#### WHAT TO WORK ON
Return verbatim the portion of the material below that starts at the line containing "Ir 6.343 3.453 13.149" and ends at its last line.

#### DATA EXCERPTS
>>>>>
Relaxed structures: Pb2CdSeTe2

In Pb2CdSeTe2, every Cd atom was replaced by Mg, Zn, Sn or Hg. Each began in the structure of Pb2CdSeTe2, and the atoms and the lattice relaxed within its symmetry.

Pb2MgSeTe2 (P-3m1), held on the lattice of Pb2CdSeTe2, relaxed in PBE:
{"group": "P-3m1", "cell": {"a": 4.463, "c": 10.878}, "sites": [["Mg", "1b", 0, 0, 0.5], ["Pb", "2d", "1/3", "2/3", 0.8381], ["Se", "1a", 0, 0, 0], ["Te", "2d", "1/3", "2/3", 0.3511]]}

Relaxed structures from a DFT study of CCO adsorbed on Ir(211)

They can include metastable forms and reference structures, such as a clean host or a free molecule. Learned potentials proposed many of the starting structures, and made any amorphous part.

A slab (C2Ir72O), relaxed in rev-vdW-DF2 with the first 36 atoms held:
75
Lattice="10.5678 0 0 -2.1136 10.3543 0 0 0 25" pbc="T T F"
Ir 9.511 0.863 6
Ir 7.397 2.589 6
Ir 5.284 4.314 6
Ir 3.17 6.04 6
Ir 1.057 7.766 6
Ir -1.057 9.492 6
Ir 3.523 0 6.788
Ir 1.409 1.726 6.788
Ir -0.705 3.451 6.788
Ir 7.75 5.177 6.788
Ir 5.636 6.903 6.788
Ir 3.523 8.629 6.788
Ir 5.988 0.863 7.575
Ir 3.875 2.589 7.575
Ir 1.761 4.314 7.575
Ir -0.352 6.04 7.575
Ir 8.102 7.766 7.575
Ir 5.988 9.492 7.575
Ir 0 0 8.363
Ir 8.454 1.726 8.363
Ir 6.341 3.451 8.363
Ir 4.227 5.177 8.363
Ir 2.114 6.903 8.363
Ir 0 8.629 8.363
Ir 2.466 0.863 9.151
Ir 0.352 2.589 9.151
Ir 8.806 4.314 9.151
Ir 6.693 6.04 9.151
Ir 4.579 7.766 9.151
Ir 2.466 9.492 9.151
Ir 7.045 0 9.938
Ir 4.932 1.726 9.938
Ir 2.818 3.451 9.938
Ir 0.705 5.177 9.938
Ir -1.409 6.903 9.938
Ir 7.045 8.629 9.938
Ir 9.496 0.844 10.72
Ir 7.382 2.573 10.715
Ir 5.273 4.301 10.72
Ir 3.155 6.021 10.719
Ir 1.04 7.746 10.72
Ir -1.07 9.473 10.719
Ir 9.846 3.425 11.45
Ir 3.5 8.604 11.448
Ir 1.399 1.697 11.477
Ir 7.729 5.155 11.454
Ir 5.615 6.878 11.455
Ir 1.385 10.338 11.472
Ir 5.98 0.865 12.245
Ir 3.888 2.598 12.24
Ir 1.768 4.313 12.261
Ir -0.345 6.042 12.262
Ir 8.101 7.772 12.255
Ir 5.994 9.498 12.258
Ir 0.003 0.005 13.149
Ir 8.445 1.725 13.136
Ir 6.332 3.447 13.147
Ir 2.115 6.896 13.139
Ir 4.224 5.17 13.154
Ir 0.002 8.632 13.155
Ir 0.296 2.597 13.768
Ir 8.786 4.303 13.775
Ir 6.681 6.029 13.776
Ir 4.573 7.756 13.779
Ir 2.476 9.434 13.762
Ir 2.418 0.803 13.861
Ir 0.616 5.128 14.504
Ir 9.095 6.834 14.498
Ir 6.986 8.556 14.501
Ir 4.875 10.284 14.498
Ir 4.965 1.64 14.561
Ir 2.741 3.476 14.57
C 3.222 1.686 15.523
C 2.698 2.569 16.492
O 2.373 2.831 17.601

A slab (C2Ir72O), relaxed in rev-vdW-DF2 with the first 36 atoms held:
75
Lattice="10.5678 0 0 -2.1136 10.3543 0 0 0 25" pbc="T T F"
Ir 9.511 0.863 6
Ir 7.397 2.589 6
Ir 5.284 4.314 6
Ir 3.17 6.04 6
Ir 1.057 7.766 6
Ir -1.057 9.492 6
Ir 3.523 0 6.788
Ir 1.409 1.726 6.788
Ir -0.705 3.451 6.788
Ir 7.75 5.177 6.788
Ir 5.636 6.903 6.788
Ir 3.523 8.629 6.788
Ir 5.988 0.863 7.575
Ir 3.875 2.589 7.575
Ir 1.761 4.314 7.575
Ir -0.352 6.04 7.575
Ir 8.102 7.766 7.575
Ir 5.988 9.492 7.575
Ir 0 0 8.363
Ir 8.454 1.726 8.363
Ir 6.341 3.451 8.363
Ir 4.227 5.177 8.363
Ir 2.114 6.903 8.363
Ir 0 8.629 8.363
Ir 2.466 0.863 9.151
Ir 0.352 2.589 9.151
Ir 8.806 4.314 9.151
Ir 6.693 6.04 9.151
Ir 4.579 7.766 9.151
Ir 2.466 9.492 9.151
Ir 7.045 0 9.938
Ir 4.932 1.726 9.938
Ir 2.818 3.451 9.938
Ir 0.705 5.177 9.938
Ir -1.409 6.903 9.938
Ir 7.045 8.629 9.938
Ir 9.499 0.842 10.716
Ir 7.389 2.568 10.701
Ir 5.271 4.301 10.707
Ir 3.142 6.032 10.687
Ir 1.035 7.754 10.713
Ir -1.064 9.486 10.705
Ir 1.389 1.702 11.461
Ir 9.848 3.426 11.455
Ir 7.726 5.152 11.472
Ir 5.622 6.873 11.466
Ir 3.499 8.606 11.452
Ir 1.39 10.33 11.458
Ir 8.11 7.775 12.249
Ir 5.998 0.88 12.256
Ir 3.873 2.579 12.253
Ir 1.778 4.312 12.262
Ir -0.348 6.049 12.259
Ir 5.997 9.493 12.254
Ir 8.446 1.732 13.127
Ir 4.191 5.213 13.13
Ir 2.112 6.91 13.129
Ir -0.006 8.626 13.14
Ir 10.562 0.002 13.152
Ir 6.358 3.421 13.202
Ir 2.437 0.846 13.787
Ir 0.331 2.572 13.782
Ir 8.851 4.291 13.792
Ir 4.555 7.799 13.786
Ir 2.454 9.466 13.775
Ir 6.667 6.029 13.918
Ir 4.86 1.597 14.516
Ir 2.818 3.391 14.538
Ir 0.664 5.113 14.502
Ir 9.101 6.819 14.498
Ir 6.981 8.562 14.5
Ir 4.873 10.292 14.5
C 5.447 4.561 14.612
C 4.547 3.989 15.649
O 4.54 4.055 16.854

A slab (C2Ir72O), relaxed in rev-vdW-DF2 with the first 36 atoms held:
75
Lattice="10.5678 0 0 -2.1136 10.3543 0 0 0 25" pbc="T T F"
Ir 9.511 0.863 6
Ir 7.397 2.589 6
Ir 5.284 4.314 6
Ir 3.17 6.04 6
Ir 1.057 7.766 6
Ir -1.057 9.492 6
Ir 3.523 0 6.788
Ir 1.409 1.726 6.788
Ir -0.705 3.451 6.788
Ir 7.75 5.177 6.788
Ir 5.636 6.903 6.788
Ir 3.523 8.629 6.788
Ir 5.988 0.863 7.575
Ir 3.875 2.589 7.575
Ir 1.761 4.314 7.575
Ir -0.352 6.04 7.575
Ir 8.102 7.766 7.575
Ir 5.988 9.492 7.575
Ir 0 0 8.363
Ir 8.454 1.726 8.363
Ir 6.341 3.451 8.363
Ir 4.227 5.177 8.363
Ir 2.114 6.903 8.363
Ir 0 8.629 8.363
Ir 2.466 0.863 9.151
Ir 0.352 2.589 9.151
Ir 8.806 4.314 9.151
Ir 6.693 6.04 9.151
Ir 4.579 7.766 9.151
Ir 2.466 9.492 9.151
Ir 7.045 0 9.938
Ir 4.932 1.726 9.938
Ir 2.818 3.451 9.938
Ir 0.705 5.177 9.938
Ir -1.409 6.903 9.938
Ir 7.045 8.629 9.938
Ir 9.493 0.846 10.716
Ir 7.394 2.58 10.705
Ir 5.276 4.291 10.713
Ir 3.168 6.011 10.687
Ir 1.047 7.75 10.708
Ir -1.076 9.479 10.7
Ir 1.387 1.705 11.455
Ir 9.843 3.427 11.461
Ir 7.73 5.154 11.458
Ir 5.618 6.875 11.452
Ir 3.495 8.608 11.466
Ir 1.389 10.326 11.471
Ir 5.996 0.873 12.249
Ir 3.882 2.594 12.259
Ir 1.756 4.33 12.262
Ir -0.361 6.036 12.253
Ir 8.117 7.778 12.256
Ir 5.987 9.5 12.254
Ir 6.339 3.445 13.14
Ir 4.234 5.177 13.129
Ir 2.155 6.874 13.131
Ir -2.107 10.347 13.127
Ir 8.456 1.72 13.151
Ir -0.034 8.639 13.201
Ir 2.433 0.901 13.792
Ir 0.34 2.563 13.782
Ir 8.795 4.282 13.787
Ir 6.669 6.022 13.775
Ir 4.616 7.748 13.786
Ir 2.459 9.463 13.918
Ir 4.86 1.652 14.497
Ir 2.763 3.398 14.502
Ir 0.644 5.163 14.538
Ir 9.047 6.806 14.516
Ir 6.995 8.557 14.5
Ir 4.879 10.277 14.5
C 1.263 7.975 14.611
C 0.882 6.98 15.648
O 0.947 6.987 16.853

A slab (C2Ir72O), relaxed in rev-vdW-DF2 with the first 36 atoms held:
75
Lattice="10.5678 0 0 -2.1136 10.3543 0 0 0 25" pbc="T T F"
Ir 9.511 0.863 6
Ir 7.397 2.589 6
Ir 5.284 4.314 6
Ir 3.17 6.04 6
Ir 1.057 7.766 6
Ir -1.057 9.492 6
Ir 3.523 0 6.788
Ir 1.409 1.726 6.788
Ir -0.705 3.451 6.788
Ir 7.75 5.177 6.788
Ir 5.636 6.903 6.788
Ir 3.523 8.629 6.788
Ir 5.988 0.863 7.575
Ir 3.875 2.589 7.575
Ir 1.761 4.314 7.575
Ir -0.352 6.04 7.575
Ir 8.102 7.766 7.575
Ir 5.988 9.492 7.575
Ir 0 0 8.363
Ir 8.454 1.726 8.363
Ir 6.341 3.451 8.363
Ir 4.227 5.177 8.363
Ir 2.114 6.903 8.363
Ir 0 8.629 8.363
Ir 2.466 0.863 9.151
Ir 0.352 2.589 9.151
Ir 8.806 4.314 9.151
Ir 6.693 6.04 9.151
Ir 4.579 7.766 9.151
Ir 2.466 9.492 9.151
Ir 7.045 0 9.938
Ir 4.932 1.726 9.938
Ir 2.818 3.451 9.938
Ir 0.705 5.177 9.938
Ir -1.409 6.903 9.938
Ir 7.045 8.629 9.938
Ir 9.5 0.841 10.718
Ir 7.39 2.565 10.703
Ir 5.274 4.303 10.696
Ir 3.149 6.028 10.703
Ir 1.038 7.751 10.718
Ir -1.064 9.483 10.707
Ir 1.387 1.7 11.461
Ir 9.847 3.426 11.458
Ir 7.719 5.152 11.482
Ir 5.617 6.868 11.482
Ir 3.501 8.607 11.458
Ir 1.389 10.328 11.462
Ir 3.864 2.575 12.213
Ir 8.112 7.778 12.245
Ir 5.99 0.865 12.255
Ir 1.763 4.317 12.255
Ir -0.35 6.05 12.259
Ir 5.998 9.496 12.259
Ir 8.449 1.731 13.13
Ir 6.348 3.448 13.128
Ir 4.222 5.184 13.128
Ir 2.12 6.899 13.13
Ir 0.002 0.003 13.152
Ir 0.002 8.631 13.152
Ir 2.459 0.854 13.79
Ir 0.344 2.576 13.781
Ir 8.831 4.301 13.792
Ir 4.561 7.787 13.792
Ir 2.455 9.48 13.781
Ir 6.674 6.016 13.935
Ir 4.893 1.702 14.516
Ir 2.803 3.408 14.516
Ir 0.66 5.105 14.5
Ir 9.114 6.828 14.503
Ir 6.981 8.57 14.503
Ir 4.87 10.297 14.5
C 4.939 3.891 14.689
C 5.734 4.864 15.491
O 5.89 5.054 16.66

A slab (C2Ir72O), relaxed in rev-vdW-DF2 with the first 36 atoms held:
75
Lattice="10.5678 0 0 -2.1136 10.3543 0 0 0 25" pbc="T T F"
Ir 9.511 0.863 6
Ir 7.397 2.589 6
Ir 5.284 4.314 6
Ir 3.17 6.04 6
Ir 1.057 7.766 6
Ir -1.057 9.492 6
Ir 3.523 0 6.788
Ir 1.409 1.726 6.788
Ir -0.705 3.451 6.788
Ir 7.75 5.177 6.788
Ir 5.636 6.903 6.788
Ir 3.523 8.629 6.788
Ir 5.988 0.863 7.575
Ir 3.875 2.589 7.575
Ir 1.761 4.314 7.575
Ir -0.352 6.04 7.575
Ir 8.102 7.766 7.575
Ir 5.988 9.492 7.575
Ir 0 0 8.363
Ir 8.454 1.726 8.363
Ir 6.341 3.451 8.363
Ir 4.227 5.177 8.363
Ir 2.114 6.903 8.363
Ir 0 8.629 8.363
Ir 2.466 0.863 9.151
Ir 0.352 2.589 9.151
Ir 8.806 4.314 9.151
Ir 6.693 6.04 9.151
Ir 4.579 7.766 9.151
Ir 2.466 9.492 9.151
Ir 7.045 0 9.938
Ir 4.932 1.726 9.938
Ir 2.818 3.451 9.938
Ir 0.705 5.177 9.938
Ir -1.409 6.903 9.938
Ir 7.045 8.629 9.938
Ir 9.497 0.845 10.718
Ir 7.383 2.57 10.72
Ir 5.269 4.296 10.719
Ir 3.155 6.022 10.72
Ir 1.042 7.748 10.718
Ir -1.067 9.479 10.719
Ir 9.843 3.43 11.448
Ir 3.506 8.604 11.448
Ir 1.388 1.701 11.457
Ir 7.721 5.159 11.473
Ir 5.624 6.871 11.473
Ir 1.389 10.328 11.457
Ir 8.114 7.78 12.242
Ir 5.994 0.869 12.257
Ir 3.879 2.593 12.257
Ir 1.766 4.321 12.257
Ir -0.36 6.05 12.257
Ir 5.999 9.486 12.257
Ir 8.456 1.721 13.143
Ir 6.343 3.453 13.149
Ir 4.228 5.18 13.149
Ir 2.108 6.903 13.143
Ir -0.006 8.623 13.152
Ir 8.45 10.347 13.152
Ir 2.457 0.852 13.778
Ir 0.346 2.576 13.778
Ir 8.819 4.264 13.766
Ir 6.659 5.997 13.843
Ir 4.528 7.768 13.765
Ir 2.455 9.482 13.778
Ir 4.874 1.653 14.5
Ir 2.759 3.38 14.5
Ir 0.654 5.105 14.498
Ir 4.871 10.291 14.498
Ir 9.172 6.824 14.554
Ir 6.965 8.626 14.555
C 7.417 6.926 15.588
C 7.129 6.564 16.842
O 6.882 6.253 17.934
<<<<<
#### EXERCISE ANSWER
Ir 6.343 3.453 13.149
Ir 4.228 5.18 13.149
Ir 2.108 6.903 13.143
Ir -0.006 8.623 13.152
Ir 8.45 10.347 13.152
Ir 2.457 0.852 13.778
Ir 0.346 2.576 13.778
Ir 8.819 4.264 13.766
Ir 6.659 5.997 13.843
Ir 4.528 7.768 13.765
Ir 2.455 9.482 13.778
Ir 4.874 1.653 14.5
Ir 2.759 3.38 14.5
Ir 0.654 5.105 14.498
Ir 4.871 10.291 14.498
Ir 9.172 6.824 14.554
Ir 6.965 8.626 14.555
C 7.417 6.926 15.588
C 7.129 6.564 16.842
O 6.882 6.253 17.934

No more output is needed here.